Lessons Learned - Sharpening my Bash Skills

A practical guide in using Bash to solve a real-world problem with examples.

Bash scripting is one of those things that I always associate with a strong engineers and especially those in SRE. Conversely, it's not something I get to write a lot of and so - I'll take any opportunity to sharpen those skills.

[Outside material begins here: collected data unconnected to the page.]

{"compound": "Sr2UCu2S5", "space_group": "C2/m", "system": "(010) surface, 7.8 Å film", "method": "HSE06", "electron affinity [eV]": 3.74}
{"compound": "CaOCl", "space_group": "C2/m", "system": "sheet, 3 layers", "method": "HISS", "mean electron effective mass [electron masses]": 0.77}
{"compound": "Sc8C2Bi3Pb", "space_group": "Amm2", "method": "PET-OMat-S (machine-learned potential)", "volume [Å³ per atom]": 22.1}
{"compound": "TiVRhGa", "space_group": "F-43m", "system": "(110) surface, 10.8 Å film", "method": "PBEsol", "calculated band gap [eV]": 0.00}
{"compound": "orthorhombic PtRhY", "space_group": "Imma, orthorhombic", "system": "neutral vacancy on the rhodium sublattice, 36-atom supercell, referenced to the pure elements", "method": "r²SCAN+SOC", "remark": "doubtful: it includes the strain energy of another functional's geometry", "formation energy [eV]": 2.13}
{"compound": "trigonal Al₂Ni₂Se₅", "space_group": "P3̄m1, trigonal", "system": "sheet, 1 ML", "method": "LDA", "remark": "not the ground state; doubtful: it includes the strain energy of another functional's geometry", "formation energy [eV per atom]": -0.51}
{"compound": "tetragonal Ga₃Pt₄SiY₂", "space_group": "P4̄m2, tetragonal", "system": "lead atom occupying a silicon lattice site, sublattice concentration 1/4", "method": "r²SCAN+SOC", "density of states within about 0.4 eV of the Fermi level [states/eV per atom]": 0.429}
{"compound": "triclinic B₇GaIn₂N₁₀", "space_group": "P1, triclinic", "method": "PBEsol", "remark": "doubtful: it relaxed to a cell whose proportions differ from the given one's by over 8%", "volume [Å³ per atom]": 7.8}
{"compound": "La6IrRhO14", "space_group": "C2/m", "method": "r2SCAN", "remark": "doubtful", "volume [Å³ per atom]": 14.5}
{"compound": "tetragonal As₂Ga₄NP", "space_group": "P4̄m2, tetragonal", "system": "neutral nitrogen self-interstitial, calculated in a cell of 32 atoms", "method": "HSE06", "calculated widest gap near the Fermi level [eV]": 0.961, "calculated gap between filled and empty levels [eV]": 0.961, "net spin moment of the cell [μB]": 1, "largest spin moment on one atom [μB]": 0.233}
{"compound": "rhombohedral La₆O₁₂Ta", "space_group": "R3̄, rhombohedral", "system": "neutral interstitial hydrogen, calculated in a cell of 38 atoms", "method": "r2SCAN", "density of states within about 0.4 eV of the Fermi level [states/eV per atom]": 0.715}
{"compound": "monoclinic Be₂Te₃Zn", "space_group": "Cc, monoclinic", "method": "r²SCAN+rVV10", "volume [Å³ per atom]": 24.2}
{"compound": "Ga8Sn", "space_group": "I4/mmm", "method": "SevenNet-0 (machine-learned potential)", "formation energy [eV per atom]": 0.03}
{"compound": "CaPtAl2", "system": "(11-20) film, about 9 Å thick (on the ordered crystal's own axes)", "method": "HISS", "density of states within about 0.2 eV of the Fermi level [states/eV per atom]": 0.368}
{"compound": "trigonal Si₂Ta", "space_group": "P3₂12, trigonal", "system": "manganese atom occupying a tantalum lattice site, sublattice concentration 1/9", "method": "PBEsol", "substitution energy [eV]": 1.13}
{"compound": "orthorhombic CuLaZr (0 0 1)", "space_group": "Cmcm, orthorhombic", "system": "12.3 Å thick layer", "method": "HISS", "calculated band gap [eV]": 0.00}
{"compound": "tetragonal ordered Hf₀.₅Zr₀.₅TaSi (1 0 0)", "space_group": "I4mm, tetragonal", "system": "9.5 Å thick layer", "method": "rev-vdW-DF2", "remark": "doubtful: it includes the strain energy of another functional's geometry", "surface energy [J/m²]": 2.66}
{"compound": "monoclinic Cu₂InO₄Sc", "space_group": "C2/m, monoclinic", "system": "cadmium atom occupying a scandium lattice site, sublattice concentration 1/4", "method": "r2SCAN", "net spin moment of the cell [μB]": 1, "largest spin moment on one atom [μB]": 0.163}
{"compound": "V2MoCr", "space_group": "P4/mmm", "system": "(110) surface, 8.4 Å film", "method": "BEEF-vdW", "remark": "doubtful: it includes the strain energy of another functional's geometry", "surface energy [J/m²]": 2.79}
{"compound": "tetragonal ordered ScVGe₀.₅Si₀.₅", "space_group": "P4mm, tetragonal", "method": "r2SCAN", "formation energy [eV per atom]": -0.70}
{"compound": "Ca2Pd6As3", "space_group": "P-62m", "system": "(10-10) surface, 12.6 Å film", "method": "r2SCAN", "mean distance to the nearest neighbour [Å]": 2.548, "distance between the film's outermost nuclei [Å]": 11.35, "shortest distance between two atoms [Å]": 2.448}
{"compound": "trigonal AlHf₂MgNi₄ (101̄0)", "space_group": "P3̄m1, trigonal", "system": "3.6 Å thick layer", "method": "r2SCAN", "mean distance to the nearest neighbour [Å]": 2.398, "distance between the film's outermost nuclei [Å]": 2.142, "shortest distance between two atoms [Å]": 2.379}
{"compound": "orthorhombic Ag₃Bi₄MgSr₂", "space_group": "C222, orthorhombic", "system": "sodium atom occupying a strontium lattice site, sublattice concentration 1/6", "method": "mBEEF", "density of states within about 0.4 eV of the Fermi level [states/eV per atom]": 0.159}
{"compound": "monoclinic CaO₈V₃ (1 1 0)", "space_group": "C2/m, monoclinic", "system": "4.7 Å thick layer", "method": "vdW-DF2", "net magnetic moment [μB per atom]": 0.08}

This blog post explains how to set up a CI pipeline to validate config files for Open Telemetry Collectors (OTCs). It includes a bash script that checks a config file and deletes the directory if the config check passes, and also uses getopts to parse command line arguments and assign values to them. Additionally, I talk about the Shellcheck VS Code Extension which can be used to quickly fix linting errors.

Background

For the past 2 weeks, I've been continuing my task of setting up our CI pipeline to support config file validation for our Open Telemetry Collectors (OTCs). This is a continuation of the work I've been doing in my last blog post

On the surface - this task seems pretty easy:

  1. You build an Open Telemetry Collector (OTC)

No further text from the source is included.